*Excerpted text*.
=== Begin Enclosure ===

How to tune Hyper parameters using Random Search in R?

This recipe helps you tune Hyper parameters using Random Search in R

Recipe Objective

When we train a model, the best parameters are determined for each independent variable. For example, in Linear reggression modelling, the coefficients of each independent variable is considered as a parameter i.e. they are found during the training process.

On the hand, Hyperparameters are are set by the user before training and are independent of the training process. For example, depth of a Decision Tree. These hyper parameters affects the performance as well as the parameters of the model. Hence, they need to be optimised. There are two ways to carry out Hyperparameter tuning: ​

  1. Grid Search: This technique generates evenly spaced values for each hyperparameters and then uses Cross validation to find the optimum values.
  2. Random Search: This technique generates random values for each hyperparameter being tested and then uses Cross validation to find the optimum values.

In this recipe, we will discuss how to build and optimise size of the tree in XGBoost using hyperparameter tuning using Grid Search. ​

Recently, researchers and enthusiasts have started using ensemble techniques like XGBoost to win data science competitions and hackathons. It outperforms algorithms such as Random Forest and Gadient Boosting in terms of speed as well as accuracy when performed on structured data. ​

XGBoost uses ensemble model which is based on Decision tree. A simple decision tree is considered to be a weak learner. The algorithm build sequential decision trees were each tree corrects the error occuring in the previous one until a condition is met. ​

STEP 1: Importing Necessary Libraries

install.packages('xgboost') # for fitting the xgboost model install.packages('caret') # for general data preparation and model fitting library(xgboost) library(caret) library(tidyverse) # for data manipulation

STEP 2: Read a csv file and explore the data

The dataset attached contains the data of 160 different bags associated with ABC industries.

=== End Enclosure ===

*Set of tasks*.
**1.** Answer these from the recipe:
(a) What example of a hyperparameter does it give?
(b) How many bags does the attached dataset contain data for?
(c) Which package is marked as being for data manipulation?
**2.** List every package that the recipe loads with library().

*Supplied material*.
=== Begin Enclosure ===

| compound | space group | system | method | remark | result | experiment |
|---|---|---|---|---|---|---|
| orthorhombic Nb$_{2}$S$_{3}$ | Pnma, orthorhombic | (100)-oriented surface | r²SCAN | - | electron work function 6.17 eV | - |
| NiCu4Zn | C2 | - | r²SCAN | - | incompressibility 165 GPa | - |
| trigonal Al$_{2}$Cd$_{2}$Hf$_{8}$N$_{5}$ | P$\bar{3}$m1, trigonal | - | r²SCAN | - | density 11.40 g/cm³; density of states at the Fermi energy 0.383 per eV per atom | - |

=== End Enclosure ===

*Solved problems*.
**1.**
(a) The depth of a Decision Tree.
(b) 160.
(c) tidyverse.

**2.** xgboost, caret, tidyverse